Because Germany remained a collection of independent principalities in competition, German warriors became very skilled. The most renowned German soldiers were the Teutonic Knights, a religious order of warriors inspired by the Crusades. The Teutonic Knights spread Christianity into the Baltic region by conquest but were eventually halted by Alexander Nevsky at the battle on frozen Lake Peipus.
A confrontation between the emperors and the church over investiture of bishops weakened the emperors in both Germany and Italy. During periods of temporary excommunication of the emperor and outright war against Rome, imperial authority lapsed. The local German princes solidified their holdings or fought off the Vikings with no interference or help from the emperor. In Italy, the rising city-states combined to form the Lombard League and refused to recognize the emperor.

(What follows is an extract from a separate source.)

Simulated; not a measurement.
{"formula": "ScPd6Cu5", "space_group": "Cmmm", "property": "relaxed structure and formation energy", "method": {"name": "r²SCAN", "program": "dft", "known_error": "On alloys and other crystals with few anions or none in our tests, it missed measured formation enthalpies by 0.05 eV per atom and volumes by 1.5% on average. Its competing phases and elements may have used any of our builds. Put on one zero, their energies agreed within 0.13 meV per atom in nine of ten, but about one magnetic run in fifty ended in another state."}, "notes": ["A learned potential took the relaxation's first steps, and DFT finished it. No distortion of lower symmetry was looked for, except any that an order of spins or orbitals brings, so the crystal may be unstable against one.", "The hull is built from a list of measured and predicted phases of these elements, in the same method. Most of those were relaxed by a learned potential and then loosely by DFT, which in a few left the potential's cell as it was.", "In our tests the cohesive energies of 22 transition metals missed by 0.4 eV per atom on average, and a compound carries its elements' errors in proportion.", "The states at the Fermi level are averaged over about 0.1 eV.", "A label such as Pd1 counts that element's sites, in the structure's order.", "The formation energy is relative to hcp Sc (ferromagnetic in r²SCAN, unlike the real metal; the moments lower that metal by about 40 meV per Sc atom), fcc Pd (ferromagnetic in r²SCAN, unlike the real metal; the moments lower that metal by about 10 meV per Pd atom) and fcc Cu.", "Our list of phases has no other structure of this formula, so none was compared."], "structure": {"cell": {"a": 4.251, "b": 12.723, "c": 6.124}, "sites": [["Sc", "2a", 0, 0, 0], ["Pd", "4l", 0, 0.5, 0.259], ["Pd", "8n", 0, 0.1699, 0.2552], ["Cu", "2d", 0, 0, 0.5], ["Cu", "4i", 0, 0.3327, 0], ["Cu", "4j", 0, 0.3357, 0.5]], "relaxed_in": "r²SCAN", "before_relaxation": {"source": "a calculated one from the Alexandria database", "space_group": "Cmmm", "cell": {"a": 4.069, "b": 12.12, "c": 6.979}, "sites": [["Sc", "2a", 0, 0, 0], ["Pd", "4l", 0, 0.5, 0.2545], ["Pd", "8n", 0, 0.1686, 0.2568], ["Cu", "2d", 0, 0, 0.5], ["Cu", "4i", 0, 0.3274, 0], ["Cu", "4j", 0, 0.3368, 0.5]]}}, "values": {"formation_energy_eV_per_atom": -0.35, "energy_above_hull_meV_per_atom": 15, "cohesive_energy_eV_per_atom": 4.36, "band_gap_eV": 0.0, "states_at_fermi_level_per_eV_per_atom": 0.24, "unenhanced_sommerfeld_coefficient_mJ_per_K2_per_mol_of_atoms": 0.57, "density_g_per_cm3": 10.04, "volume_Å3_per_atom": 13.8, "magnetic_order": "none", "dimensions_of_bonding": 3, "is_polar": false, "nearest_neighbours_Å": {"Pd–Cu": 2.56, "Sc–Pd": 2.65}, "neighbours": {"Sc": "8 Pd (4 at 2.65 and 4 at 2.67 Å) and 6 Cu (4 at 3.01 and 2 at 3.06 Å)", "Pd1": "6 Cu (2 at 2.56, 2 at 2.59 and 2 at 2.65 Å), 2 Sc at 2.65 Å and 5 Pd (1 at 2.95 and 4 at 3.03 Å)", "Pd2": "7 Cu at 2.59 to 2.64 Å, 1 Sc at 2.67 Å and 5 Pd (2 at 2.95, 1 at 3.00 and 2 at 3.03 Å)", "Cu1": "8 Pd (4 at 2.59 and 4 at 2.63 Å), 4 Cu at 2.98 Å and 2 Sc at 3.06 Å", "Cu2": "8 Pd (2 at 2.60, 4 at 2.64 and 2 at 2.65 Å), 4 Cu (2 at 2.99 and 2 at 3.06 Å) and 2 Sc at 3.01 Å", "Cu3": "8 Pd (2 at 2.56, 2 at 2.59 and 4 at 2.60 Å) and 6 Cu (2 at 2.98, 2 at 3.05 and 2 at 3.06 Å)"}, "lowest_mixture_of_other_formulas": [{"formula": "Pd3Cu4", "space_group": "R-3", "share_of_atoms": 0.467, "formation_energy_eV_per_atom": -0.121, "structure_is_from": "Alexandria"}, {"formula": "ScPd3", "space_group": "Pm-3m", "share_of_atoms": 0.333, "formation_energy_eV_per_atom": -0.867, "structure_is_from": "the Materials Project"}, {"formula": "PdCu3", "space_group": "P4/mmm", "share_of_atoms": 0.2, "formation_energy_eV_per_atom": -0.102, "structure_is_from": "the Materials Project"}], "energy_above_that_mixture_meV_per_atom": 15}, "notes_on_the_results": {"notes": ["No lower state came from starting with parallel spins."]}, "run_times": {"relaxation_and_ground_state": ["The learned potential PET-MAD, first guess at the structure, which DFT may not use (12 atoms): 15 s on 4 vCPUs (Intel Xeon).", "r²SCAN single point, 5 runs (12 atoms): from 14 s (192 k-points, spin-polarised, light settings) to 47 s (540 k-points) on 4 vCPUs (Intel Xeon), summing to 2.1 min.", "r²SCAN relaxation, 3 runs (12 atoms): from 8 s (216 k-points, 4 steps) to 18 s (540 k-points, 6 steps) on 16 vCPUs, summing to 36 s.", "r²SCAN single point with band energies (12 atoms, 270 k-points, bands at 220 k-points): 18 s on 16 vCPUs (Intel Xeon).", "Together these used 24 vCPU-minutes."]}}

Political power in both Germany and Italy shifted from the emperor to the local princes and cities. The ministriales rebelled, taking control of the cities and castles they garrisoned and declaring themselves free. During desperate attempts to regain Italy, more concessions were given to the local princes in Germany. By the middle of the thirteenth century, the Holy Roman Empire existed in name only. The throne remained empty for 20 years. The German princes cared only about their own holdings. The Italian city-states did not want a German ruler and were strong enough to defend themselves.
Future emperors in the Middle Ages were elected by the German princes but they ruled in name only, controlling little more than their own family estates. Germany remained a minor power in Europe for centuries to come.
The Teutons' civilization icon is based on the Reichsadler of Henry VII and Louis IV in the 12th century.
The user interface image in the Definitive Edition displays a globus cruciger, the Imperial Orb of the Holy Roman Empire called Reichsapfel, part of the Imperial Regalia.
Like the Saracens generally representing the Islamic factions (before the introduction of the Berbers), the Teutons, alongside the Franks, generally represent the Christian factions.
Their unique unit, the Teutonic Knight, was a group of soldiers of the Teutonic Order, who participated in the Northern Crusades against many pagan nations of the Baltic Sea. They later fought other Christian nations as well, particularly Poland.
Except for Native American civilizations, the Teutons are the only civilization in Age of Empires II that do not have access to Light Cavalry.
In The Age of Kings, the Teutons get all three of the rarest upgrades (the Siege Onager, Paladin, and Bombard Tower). They are still the only civilization to get all three.
In the Definitive Edition, the Teutons have the largest number of civilization bonuses, with 6.
The Teutons and the Goths are the first civilizations with the same language lines.
The Byzantines and the Teutons are the only "defensive" civilizations in The Age Of Kings.
The Teutons and Franks are the only two civilizations that have access to Paladin, but not Hussar.
The Teutons are mostly antagonist for the Eastern European campaigns.
Before the buffs introduced in updates 35584 and 36906, the Teutons were one of the most underplayed civilizations, mostly on open maps like Arabia, due to their very limited military options. Their cavalry lacks mobility due to the absence of Husbandry and the Teutonic Knight is also slow. The extra melee armor for both Barracks and Stable units allowed them to gain a strong identity as the slow civilization with focus on melee combat, thus giving more reasons to be picked on open maps, while also setting them as among the strongest for closed maps like Arena and Black Forest.